‘I thought it was gunna be a happier record but it ended up being the opposite’
Low Roar is an American post-rock, electronic band fronted and founded by Ryan Karazija based in Warsaw, Poland. Previously based in Reykjavik, Iceland, the band established themselves with two albums: the self-titled ‘Low Roar’ and ‘0’.
To label them would be unfair. They are a unique blend of atmospheric synths; shoe-gaze influenced guitars and folk led songs, layered in soundscapes creating a cinematic texture. Their music holds despondent lyrics and a sombre tone that carries you on an emotional experience, guided by a whirlpool of drifting sonic qualities.
The band are currently on tour after releasing their third album ‘Once in a long, long while’ which was recorded in Shoreditch, London, just down the road from where I caught up with Ryan after their show at XOYO. Ryan’s journey of preparing for tour was a stressful three weeks of arranging the set from scratch with a new band. After travelling with the same band for over a year and a half Ryan comments on his anxiety of not being good enough with his newer, not as rehearsed band; ‘I don’t wanna go out and sound bad’. ‘Especially if people come back to see us for a second time and think… ‘That wasn’t as good as last time’. ‘So, I was stressed about it’. They started their tour in Mexico, travelled all through Canada and America as a supporting act, and are now in the U.K headlining. Their set definitely doesn’t portray any signs of uncertainty. It is like a continuous wall of sonic purity with minimal breaks, allowing you to immerse yourself in the euphoric sounds.

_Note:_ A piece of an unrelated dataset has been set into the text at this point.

- NbVW2Si2C6 [Cm]: r2SCAN (remark: doubtful: the cell and its end members may not have kept one structure) alloy formation enthalpy from the P3m1 parent compounds NbWSiC3 and VWSiC3 -11.70 meV atom⁻¹
- trigonal HfLi2Br6 [No. 162], neutral lithium-site vacancy, 27-atom cell, from the pure elements: rev-vdW-DF2 ΔE_f 4.06 eV
- orthorhombic CoFe3Mn [No. 44]: PBEsol (remark: doubtful; without LO-TO splitting) highest Γ-point phonon frequency 268 1/cm
- Sr2Bi2O2S3 [C2/m], Cl substituting for S (10-fold site), 1 in 9: N12 calculated max. energy gap near E_F 1.635 eV, calculated energy gap between occupied and unoccupied states 0.000 eV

Over the years Low Roar’s music has developed through the access to more technology. ‘When I did the first record I had nothing really but an acoustic guitar and my electric guitar and a small midi controller’. Now, with more technology and choices available their sound has evolved. However, having more options isn’t always a good thing. Its something ‘you have to be very careful with it. You can over blow it’. ‘I had good people around me to help me with that’ states Ryan. ‘But definitely you wanna do something different each time cause you don’t wanna create the same album over and over’. Similarly, the band makes a conscious effort to deliver something unique within their live set, which is tailored to have more of an edge in comparison with the record: a grittiness that is found within the manipulation of instruments and the interpretation of the new band members. I personally found an interest in the guitar playing in the set. The instrument also took role of mimicking the strings on the album with a bow as a tool, highlighting the influence of bands such as Sigur Ros. Ryan comments that ‘yonsi from Sigur Ros uses it as this massive instrument and sings a lot of the lines that are being bowed. We just try to mimic the strings that are on the record. There are a lot of staccato strings’. The guitar was also used in replacement of synthesisers, drenched in reverb and delay, sounding like anything but a guitar, a delicate touch that filled out the sound with colour.

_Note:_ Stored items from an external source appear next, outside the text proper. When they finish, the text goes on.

BaSrHfGeO6 (space group F-43m, #216) | r2SCAN | heat of formation -3.1 eV atom⁻¹
Hf2ZrCr2N5 (space group R3m) | TPSS (remark: doubtful: it includes the strain energy of another functional's geometry) | heat of formation -1.3 eV atom⁻¹
BAl3N4 (space group P-43m, #215) | PBE | min. optical phonon freq. at Γ (imag. as negative) 333.9 1/cm | average electronic part of the relative permittivity 4.855
CdZn2O3 (space group R3, #146), P = 5 GPa | PBEsol | lattice parameter a 5.721 Å | c 16.12 Å | crystal density 6.348 g/cm³ | mean NN distance 1.980 Å | mean distance d_avg of the 4 nearest atoms from the Cd site 2.152 Å
FeNiB2 (space group Pmn2_1, #31), (001)-plane biaxial strain: -1% | LDA | maximum first-shell bond length around boron 2.133 Å | perpendicular strain ε⊥ along the (001) normal 0.858 %
TaW2MoP4 (space group Amm2) | PET-OMat-S (machine-learned potential) | atomic volume 15 A^3/atom
ordered SnSe0.5Te0.5 (space group Cm, #8), -1.5% uniaxial strain parallel to [001] | PBEsol | maximum first-shell bond length around tellurium 3.216 Å | average transverse strain 0.483 %
wurtzite InSb (space group P6_3mc, #186), (0001)-plane biaxial strain: +2% | r2SCAN | min. optical phonon freq. at Γ (imag. as negative) 31.90 1/cm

Lyrically, the band has also developed. Whereas in previous albums the lyrical themes have been about the loneliness and isolation of moving to Iceland, the new album’s lyrics are inspired from post-divorce life. ‘I thought it was gunna be a happier record but it ended up being the opposite’. Through the negatives however, the positive to take from these experiences is the muse that inspired a new lyrical direction. ‘I mean I have to relive it every day. And sometimes I don’t notice when I’m singing the songs we’re playing but there’s occasions when I’m singing and I know what it’s about and then it’s like, agh, I can feel it again’. These heartfelt moments bring an honesty and real-ness to the music: a depth to it. And live this is experienced as an intimate and personal connection between audience and band.
The bands emotive capacity and cinematic soundscapes makes their music perfect for soundtracks. Their song ‘I’ll keep coming’ won them an appearance on Hideo Kojima’s game ‘Death Standing’. Ryan explains that this came about through a chance encounter when Hideo heard them in a record store in Reykjavik, Iceland. ‘We were on tour years ago and Sony messaged us saying… we wanna use this song for something. We cant tell you why, we can’t tell you who for… but we can offer you this. Do you wanna take it? And I was on the road and just woke up and my manager called I just said yes. Let’s just do it’.
Adding that the band would love to do more soundtracks ‘but no ones really asked me. I plant the seeds and then, I have to be asked’. With their new album dwelling in immersive filmic textures I wouldn’t be surprised if more opportunities like this arose.
The band will continue to tour throughout Germany and finish their last three dates in Poland. And resume their tour after a six-week break.